Balzac and the Little Chinese Seamstress

by Dai Sijie

"Right now, ignorance is in fashion..." says one of the characters in this novel. She refers to the Cultural Revolution, a decade of darkness and famine in Communist China during the 1960s and 1970s. One might observe in our own politics today, a strong strain of anti-intellectual fervor, and wonder if given sufficient power, the forces of darkness would work to supress the availability of a broad education (like cutting student grants and loans, slashing budgets for schools and universities, electing officials who denounce "intellectual elitism"). It could never happen here, right? -- But we digress. It is the depths of the Cultural Revolution, an era in which China's re-education of its citizens extended to banishing intellectuals and their children to the pastoral countryside, to learn a thing or two about being a worker among the people. Ma, our narrator, and his close friend Luo are sent to a remote village, where they're put to work in the fields and local mines. The book opens with them defending Ma's violin against the ignorant inspection of the locals who sense it is a tool for Western musical influence and hence corruption of the revolution.
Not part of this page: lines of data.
O 0.266 9.34 13.294
O 2.736 11.621 13.272
O 10.74 1.81 13.389
O 11.678 6.176 13.352
O 7.075 2.728 13.557
O 1.931 7.146 13.809
O 10.359 11.216 13.844
Si 3.355 10.279 13.953
H 7.831 10.043 14.172
Si 10.305 0.685 14.447
Si 1.128 8.486 14.367
Si 5.96 11.23 14.363
H 3.965 6.95 14.464
Si 8.374 5.875 14.584
O 4.846 7.257 14.737
O 7.177 10.283 14.837
O 6.238 0.685 14.923
O 8.795 1.025 14.874
Si 7.375 1.821 14.89
O 8.816 4.383 14.928
Si 11.211 6.571 14.875
O 9.63 6.883 14.905
O 2.265 9.498 14.89
O 4.559 10.672 14.93
O 5.145 4.841 15.44
O 7.118 6.491 15.448
O 0.017 7.874 15.386
O 11.327 0.816 15.701
P 5.581 6.233 15.705
H 9.23 4.158 15.803
O 11.619 5.33 15.842
O 7.252 2.642 16.282
H 4.985 3.784 16.535
H 10.472 10.588 17.042
O 10.091 3.823 17.143
H 3.33 7.626 17.172
P 11.363 0.766 17.29
O 4.987 3.085 17.267
P 11.296 4.713 17.273
H 5.213 10.831 17.299
C 5.316 6.821 17.36
H 5.754 7.822 17.436
H 7.423 10.051 17.375
H 0.155 10.715 17.353
H 3.355 5.892 17.507
H 9.906 2.277 17.629
P 6.402 2.555 17.629
H 0.538 2.952 17.737
O 0.531 4.015 17.737
C 11.219 11.067 17.686
O 9.975 1.29 17.777
O 0.491 1.549 17.76
C 3.836 6.846 17.755
H 5.885 6.166 18.028
H 10.076 6.591 18.001
H 7.6 4.548 18.085
O 6.329 1.181 18.179
H 11.811 6.82 18.222
C 5.549 10.421 18.245
C 6.85 9.979 18.292
C 10.995 6.103 18.351
C 7.248 3.711 18.699
H 3.62 10.953 19.01
H 8.143 3.194 19.061
H 1.769 8.175 19.083
C 3.664 7.133 19.243
H 10.995 9.616 19.233
C 10.972 10.71 19.154
H 8.521 9.108 19.268
C 4.6 10.592 19.302
H 1.626 6.439 19.421
H 9.961 11.022 19.433
H 5.536 4.75 19.506
H 4.249 8.017 19.508
C 7.454 9.243 19.457
C 2.21 7.337 19.635
H 7.023 8.232 19.558
C 10.863 5.687 19.819
H 4.078 6.297 19.815
H 0.949 11.067 19.794
C 6.405 4.198 19.876
H 10.053 4.959 19.925
Mo 6.437 11.926 19.936
H 0.041 0.357 20.104
H 11.779 5.178 20.132
C -0.069 11.308 20.126
C 3.184 2.364 20.162
H 7.695 5.88 20.262
C 8.35 0.652 20.436
H 5.998 3.349 20.423
H 9.675 7.376 20.423
O 2.535 1.533 20.558
H 11.405 7.619 20.57
C 10.607 6.885 20.725
H 2.111 7.554 20.7
C 4.824 10.47 20.694
C 7.224 5.062 20.825
C 7.287 10.021 20.752
O 9.338 1.102 20.859
H 8.042 4.452 21.225
C 6.137 1.087 21.348
H 3.978 10.736 21.321
H 8.142 10.001 21.421
C 6.037 10.207 21.381
C 11.76 10.813 21.548
H 5.616 6.296 21.6
H 11.87 9.726 21.611
H 10.758 11.073 21.894
C 6.399 5.629 21.971
O 5.847 1.788 22.238
C 10.538 6.502 22.196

There is a comical note to the suspicious revolutionary tattle-tale atmosphere, but it is a dark comedy. Lives are at stake. There have been many novels, this book most remeniscent of those of Milan Kundera, that tell the bizarre upside-down world of totalitarian control in the name of proletarian revolution. This book fits well within that realm. It is the semi-autobiographical tale of how these boys try to find some sanity in their exile, and how they find romance and love through the contraband books of Balzac and other European writers. These they share with a young seamstress in a nearby village. Luo and the girl fall in love and adventures within the strictures of their culture ensue. Ma is mildly jealous of their affair, but everyone is walking on eggshells lest their stash of literature be discovered. The book is oddly light and witty, but there are dark shadows throughout. It is a bit disjointed, and some of its forebodings have no resolutions. In the end, we don't even know what might become of Ma and Luo, except to realize that Sijie survived the Cultural Revolution, to emigrate to France where he now makes films and writes. In French, no less.